When it works, a tagline does three things at once. It positions the brand inside its category, it transmits tone (serious, playful, technical, human), and it gives the internal team an anchor: if a new asset doesn't honor the tagline's spirit, it's probably off-brand.
Tagline vs. slogan: the distinction nobody respects
A slogan is campaign-bound: it lives 6 to 18 months and usually sells from a functional benefit ("two for one Tuesdays"). A tagline is structural: it lives with the logo. "Just Do It" is a tagline. "Find your greatness" was a campaign slogan.
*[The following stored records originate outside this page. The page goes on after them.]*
Simulation summary

Ag3Pd (space group Pm-3m) | EAM (force field) | ΔH_mix from the Fm-3m end members Ag and Pd 60.54 meV atom⁻¹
ordered Mg0.5Cd0.5S (space group I-42d) / PBEsol / formation energy per atom: -1.02 eV atom⁻¹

First-principles data

- rutile-type silica, no spin: r2SCAN meta-GGA atomic volume 8 Å³/atom [measured: SiO2 (P42/mnm): volume 7.75 Å³/atom (diffraction)]
- Lu₃TaO₄N₂ (space group P2₁/c): HSE06 hybrid DFT theoretical band gap 4.0 eV
- AgCrF₅ (space group C2/c): r2SCAN+U theoretical density 4.59 g/cm3
- germylsodium (space group Pnma): r2SCAN meta-GGA total magnetic moment per atom 0.0 Bohr magnetons per atom
- Hf₂ZrO₆ (space group P-3m1): r2SCAN meta-GGA theoretical density 9.25 g/cm3, energy above the convex hull of competing phases 73 meV atom⁻¹, cohesive energy per atom 7.65 eV atom⁻¹
- NH₄HPI₃ (space group P-1): PBE+D3 theoretical band gap 2.3 eV
- silver nitrite (space group Imm2): optB86b-vdW atomic volume 13 Å³/atom [measured: volume 14.10 Å³/atom (diffraction)]
- CrNi₆Sb (space group Fm-3m): DFT (PBE) theoretical band gap 0.0 eV
- LaBiTe3 (space group R3m): DFT (PBE) atomic volume 39 Å³/atom
- K₂TlBiCl₆ (space group Pc): HSE06 hybrid DFT theoretical smallest direct band-gap energy Eg,dir 4.96 eV
- cerium sesquicarbide (space group I-43d): r2SCAN meta-GGA total magnetic moment per atom 0.0 Bohr magnetons per atom
- Cs2HgZnF6 (space group Fm-3m): r2SCAN meta-GGA optical dielectric constant calculated with r2SCAN 2.83
- Na₅P₃S₁₀ (space group C2): r2SCAN+rVV10 total magnetic moment per atom 0.0 Bohr magnetons per atom
- CrVN₂ (space group Pmm2): r2SCAN+rVV10 (remark: the magnetic order is undecided) largest atomic magnetic moment 2.22 Bohr magnetons, magnetization 0.00 T, abs((N_↑ − N_↓)/(N_↑ + N_↓)) at EF 0.0 %, energy of the lowest non-ferromagnetic order relative to the ferromagnetic state -211 meV per magnetic atom
- cesium lead bromide (space group C2/m): HSEsol theoretical band gap 3.6 eV
- RhPtAl2 (space group P21): r2SCAN meta-GGA atomic volume 14 Å³/atom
Simulation summary

Ca2MgPN (space group Pmm2) by r2SCAN -> ρ 2.66 g/cm3, crystal binding energy relative to isolated atoms 3.92 eV per atom
Li₂MnP₂ (space group P3̄m1) by r2SCAN -> ρ 2.89 g/cm3, energy above the convex hull of competing phases 161 meV/atom, crystal binding energy relative to isolated atoms 3.17 eV per atom, electronic density of states at the Fermi level N(EF) 0.18 per eV per atom
Cs2LiYBr6 (space group Fm-3m) by r²SCAN+rVV10 -> ρ 4.24 g/cm3, energy above the convex hull of competing phases -16 meV/atom, crystal binding energy relative to isolated atoms 3.74 eV per atom [lab value: Cs2LiYBr6 (elpasolite, Fm-3m): density 4.15 g/cm³ (single crystal, Ce-doped)]
CsNiI3 (space group P63/mmc) by r²SCAN+rVV10 -> ρ 5.20 g/cm3, energy above the convex hull of competing phases 3 meV/atom, crystal binding energy relative to isolated atoms 2.93 eV per atom
LaAgO3 (space group Pnma) by r2SCAN -> ρ 6.87 g/cm3, energy above the convex hull of competing phases 58 meV/atom, crystal binding energy relative to isolated atoms 5.00 eV per atom
BaCu6As2 (space group P4/mmm) by r2SCAN -> ρ 7.29 g/cm3, energy above the convex hull of competing phases 14 meV/atom, crystal binding energy relative to isolated atoms 3.79 eV per atom, electronic density of states at the Fermi level N(EF) 0.33 per eV per atom
Li₂BaAg₂Bi₂ (space group R3̄m) by r²SCAN+rVV10 -> ρ 7.35 g/cm3, energy above the convex hull of competing phases 29 meV/atom, crystal binding energy relative to isolated atoms 2.98 eV per atom, electronic density of states at the Fermi level N(EF) 0.10 per eV per atom
Na₃AsS₄ (sodium tetrathioarsenate) (space group P6₃mc) by r2SCAN -> ρ 2.07 g/cm3, crystal binding energy relative to isolated atoms 3.09 eV per atom
Pt₇Ag (space group Fm3̄m) by r2SCAN -> ρ 19.83 g/cm3, energy above the convex hull of competing phases 6 meV/atom, crystal binding energy relative to isolated atoms 5.34 eV per atom, electronic density of states at the Fermi level N(EF) 1.24 per eV per atom
Li₅OBr₃ (space group P4/mmm) by r2SCAN -> ρ 3.18 g/cm3, crystal binding energy relative to isolated atoms 3.37 eV per atom
Al2(HPO3)3 (space group P63/m) by r2SCAN -> ρ 2.56 g/cm3, energy above the convex hull of competing phases -17 meV/atom, crystal binding energy relative to isolated atoms 5.17 eV per atom
Ga₂S₃ (digallium trisulfide) (space group Cm), spin polarisation off by r²SCAN+rVV10 -> ρ 4.08 g/cm3, crystal binding energy relative to isolated atoms 3.78 eV per atom [lab value: Ga2S3 (Cc): cohesive energy 3.92 eV per atom (heats of formation); Ga2S3 (monoclinic, Cc): density 3.7 g/cm³ (298 K)]
NaBaPtH₅ (space group Imm2) by PBEsol -> ρ 5.22 g/cm3
CsPbH (space group P4/nmm) by r2SCAN -> ρ 4.46 g/cm3, energy above the convex hull of competing phases 218 meV/atom, crystal binding energy relative to isolated atoms 2.00 eV per atom, electronic density of states at the Fermi level N(EF) 0.34 per eV per atom
KBiHf₂O₆ (space group R3) by r2SCAN -> ρ 8.27 g/cm3, energy above the convex hull of competing phases -2 meV/atom, crystal binding energy relative to isolated atoms 6.17 eV per atom
Sc₂HfN (space group P6₃/mmc) by r2SCAN -> ρ 6.72 g/cm3, energy above the convex hull of competing phases 98 meV/atom, crystal binding energy relative to isolated atoms 5.81 eV per atom, electronic density of states at the Fermi level N(EF) 0.86 per eV per atom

Simulation summary

TiSi2-type RuAl₂, Lu_Ru center, 1 in every 8 substituted by HSE06 -> calculated gap between filled and empty levels 0.000 eV
orthorhombic ordered In₀.₈₇₅Ga₀.₁₂₅Sb (space group Pmm2) by r²SCAN -> calculated gap between filled and empty levels 0.000 eV
Ca2PdH4 (space group I4/mmm), Rh substituting for Pd, 1 in 5 by LC-ωPBE (remark: doubtful: the run may have ended in a false, metastable or unconverged electronic or spin state) -> calculated gap between filled and empty levels 0.000 eV, net spin moment of the cell 0.500 μB, largest spin moment on one atom 0.385 μB
chalcopyrite CdGeAs₂, Bi_Cd center, 1 in every 8 substituted by HSE06 -> calculated gap between filled and empty levels 0.000 eV
MgZn6Te7 (space group R3m), neutral Zn vacancy (site 6 of 6), 42-atom cell by r²SCAN -> calculated gap between filled and empty levels 0.000 eV
monoclinic Cu₂CdGeSe₂Te₂ (space group C2) by PBE0 -> calculated gap between filled and empty levels 1.405 eV
monoclinic Li₃SbNi₂O₆ (space group C2/m), Liᵢ[0] center, cell size N_atoms = 36 by HSE06 -> calculated gap between filled and empty levels 0.951 eV, net spin moment of the cell 11 μB, largest spin moment on one atom 1.728 μB
rhombohedral Cd₅HgSe₆ (space group R3), Bi_Se center (site 3 of 4), 1 in every 12 substituted by BEEF-vdW (remark: doubtful: the moment doesn't fit the electron count, so bands are partly filled on this k-mesh) -> calculated gap between filled and empty levels 0.000 eV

Simulation summary

| Formula | Symmetry | System | Functional | Volume [Å³/atom] | experimental value |
|---|---|---|---|---|---|
| AlBS3 | #15 | - | HSEsol | 15.1 | - |
| Ac2MgSb4 (actinium magnesium antimonide) | #119 | - | r2SCAN+rVV10 | 32.7 | - |
| Rb3FeSe2I2 | #119 | - | r2SCAN+rVV10 | 33.3 | - |
| chalcostibite copper antimony disulfide | #62 | - | r2SCAN | 21.0 | volume = 20.70 Å³/atom (diffraction) |
| LiThFeH5 | P-4m2 | - | r2SCAN | 9.8 | - |
| Cs2PdBr5 (cesium palladium bromide) | #63 | - | r2SCAN+rVV10 | 36.3 | - |
| Na2W3O10 | I4/mmm | - | r2SCAN | 12.2 | - |
| As2P2Te | #19 | non-spin-polarized | r2SCAN | 28.7 | - |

Calculated properties

According to HSE06 hybrid DFT, CN₂Na₂ [C2/m] has a theoretical smallest direct gap of 4.423 eV.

{"compound": "antipolar orthorhombic (Pbca) HfO2", "system": "clamped to the polar phase's (011) plane at -1% biaxial strain, in its own lowest orientation", "method": "HSE06 on r2SCAN+rVV10 geometries", "remark": "not checked against measurements", "energy relative to the polar Pca21 film [meV per formula unit]": -17.5}
{"compound": "tetragonal P42/nmc HfO₂ with Ba substituting 3.12% of the cation sites and charge-compensating vacancies on 1.56% of the O sites", "system": "in-plane lattice fixed to the polar phase's (111) plane at -3% biaxial strain, most stable orientation of this phase, one Hf₃₁BaO₆₃ special quasirandom structure", "method": "r2SCAN", "remark": "the same calculation in r2SCAN+rVV10 missed its lab check; the tetragonal cell is distorted, and is tetragonal only on average", "energy relative to the polar Pca21 film [meV per formula unit]": 13.0}
{"compound": "HfO₂, polar orthorhombic Pca21 structure, O sublattice 1.56% vacant with no charge compensation", "system": "clamping: polar-phase (001) plane at +2% biaxial strain, orientation: lowest in energy for this phase, cell: Hf₃₂O₆₃", "method": "LDA", "remark": "not checked against measurements", "energy relative to the polar Pca21 film [meV per formula unit]": -8.9}
{"compound": "ZrO₂ in space group Pca2₁ (No. 29)", "system": "epitaxially strained to the (001) plane of the polar phase at 0% biaxial strain, in its own lowest-energy orientation", "method": "PBEsol", "remark": "not checked against measurements", "energy relative to the polar Pca21 film [meV per formula unit]": 0.0}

Computed values

Formula & Space group & System & Functional & Average volume per atom [Å3/atom] & expt. \\
\hline
rocksalt lithium chloride & - & - & DFT (PBEsol) & 16.2 & volume 17.00 Å³/atom (diffraction) \\
Mg4Si3GeN8 & P1 & - & r2SCAN meta-GGA & 10.9 & - \\
HgMgSeTe & P4/mmm, no. 123 & - & DFT (PBE) & 25.8 & - \\
willemite-II silicon nitride & I$\bar{4}$3d, no. 220 & P = 8 GPa & DFT (PBEsol) & 9.3 & Si3N4 (P63/m) at ambient pressure: volume 10.40 Å³/atom (295 K, diffraction) \\
WMoO6 & Imma & +1% uniaxial strain along [010] & r2SCAN meta-GGA & 14.2 & - \\
In5Al2As5Sb2 & R3m & - & DFT (PBEsol) & 28.4 & - \\
Cs$_2$LaTa$_2$O$_8$ & P4/mmm, no. 123 & - & DFT (PBE) & 18.2 & - \\
PdZnPb$_8$ & C222, no. 21 & - & PET-OMAD-S (machine-learned potential) & 27.6 & - \\
TaNbP$_2$ & Pmm2, no. 25 & Pmm2-type order, 12% pairs of dissimilar atoms & PET-OMAD-S (machine-learned potential) & 15.5 & - \\
InGaTeSe & Ima2, no. 46 & +1% strain applied along the [100] axis & r2SCAN meta-GGA & 28.8 & - \\
Cd$_5$SeTe$_4$ & R3m, no. 160 & (0001) in-plane biaxial strain of -0.8% & DFT (PBEsol) & 32.7 & - \\
HfTiSi$_2$ & P2$_1$/m, no. 11 & - & CHGNet 0.3.0 (machine-learned potential) & 16.1 & - \\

Simulation summary

## Cu2BiInSe4 (space group I-42m), Ti substituting for Bi (TiBi), 1 of 4 replaced
HSE06+SOC results
net spin moment of the cell: 1.001 μB
largest spin moment on one atom: 0.874 μB
largest orbital moment on one atom, in size: 0.009 μB

## Ta3W5 (space group P4/mmm), (110) surface, 6.8 Å film
DFT (PBEsol) results
density of states within about 0.2 eV of the Fermi level: 0.925 states/eV per atom

## ScAlGe(100) surface (space group C2/m), 12.3 Å thick layer
HSE12+SOC results
density of states within about 0.2 eV of the Fermi level: 0.376 states/eV per atom

## CsNa2Bi(110) surface (space group Fm-3m), 8.6 Å thick layer
hybrid DFT (HSE06) results
remark: doubtful: the gap is so narrow that the bands may be crossed or inverted
calculated band gap: 0.06 eV

## MnPt5 (space group C2/m)
DFT (r2SCAN) results
remark: not the ground state
mean distance from Pt to its 12 nearest neighbours: 2.778 Å

## ordered In0.4Al0.6P (space group C2)
DFT (r2SCAN) results
hole mass (harmonic mean over directions): 0.312 m_e
shear modulus (Hill average): 44.12 GPa
Young's modulus (Hill average): 112.1 GPa
Poisson's ratio (Hill average): 0.270
Vickers hardness (empirical estimate): 6.663 GPa

## Cs4BeP2(10-10) surface (space group R-3m), 5.2 Å thick layer
HISS+SOC results
calculated smallest direct gap: 0.469 eV

## SrPt2In3(110) surface (space group Cmcm), 20.2 Å thick layer
PET-MAD-S 1.6 (machine-learned potential) results
surface energy: 0.89 J/m²

## TiSn3S2Se6, Te substituting for S (next to 2 Sn and 1 Ti) in a sheet, 25% Te
DFT (r2SCAN) results
remark: doubtful
ionization potential: 6.09 eV

## V2PdAg (space group C2/m)
MACE-MPA-0 (machine-learned potential) results
bulk modulus: 148 GPa

## VGaO2(11-20) surface (space group R-3m), 6.9 Å thick layer
r2SCAN+rVV10 results
density of states within about 0.2 eV of the Fermi level: 0.519 states/eV per atom

## BaMg2Au(001) surface (space group Cmcm), 12.6 Å thick layer
r2SCAN+SOC results
density of states within about 0.2 eV of the Fermi level: 0.577 states/eV per atom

Simulation summary

[HSE] AuCoCaGe2 (I-4m2): net magnetic moment μ = 0.40 Bohr magnetons per atom
[PET-MAD-S 1.6 (machine-learned potential)] Ir4Ta2ScYSb4 (Pm), 1 + 1 superlattice: formation energy from the elements = -0.83 eV/atom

Confusing the two is why many brands end up with five different lines on their site and no anchor.
The five most-used tagline structures
- Emotional benefit: "Live it. Feel it." Works for lifestyle and consumer.
- Category positioning: "The serious mailbox." Useful when competitors are louder.
- Brand promise: "We make travel simple." Verb + category attribute.
- Philosophical definition: "Think different." Only works if the brand has history or authority.
- Emotional place: "Where ideas come from." Builds belonging.
Archetypes: the shortcut to consistent tone
Carl Jung described 12 universal archetypes. Brand theory uses them to enforce consistency: a Sage brand (Google, IBM) speaks with authority and clarity; a Hero (Nike, Tesla) uses imperatives and overcomes obstacles; a Caregiver (Dove, Volvo) speaks with warmth and protection; a Creator (Lego, Adobe) speaks of originality and transformation; an Explorer (Patagonia, Jeep) speaks of freedom and discovery. Defining your archetype before writing the tagline is what separates brands that sound coherent from brands that read like they were written by five different people.
Mistakes that ruin a tagline
- Too long. Past 8 words it stops being a tagline and becomes a description.
- Empty adjectives. "Innovative, unique, leading" — anyone could sign it. It identifies nothing.
- Internal jargon. If your customer doesn't use those words, drop them.
- Competitor mimicry. If you swap the logo and it still works for Nike, it's not yours.
- Too tied to today's product. If you pivot in two years, the tagline becomes useless.
How to test a tagline before adopting it
Show it under the logo for 5 seconds to 10 people who don't know the brand. Ask three questions: What do you think this company does? How does it make you feel? Can you recall it a minute from now? If most people fail any of these, it's not ready. Before you print it on anything serious, file it as a wordmark with USPTO, UKIPO or EUIPO if you plan to defend it.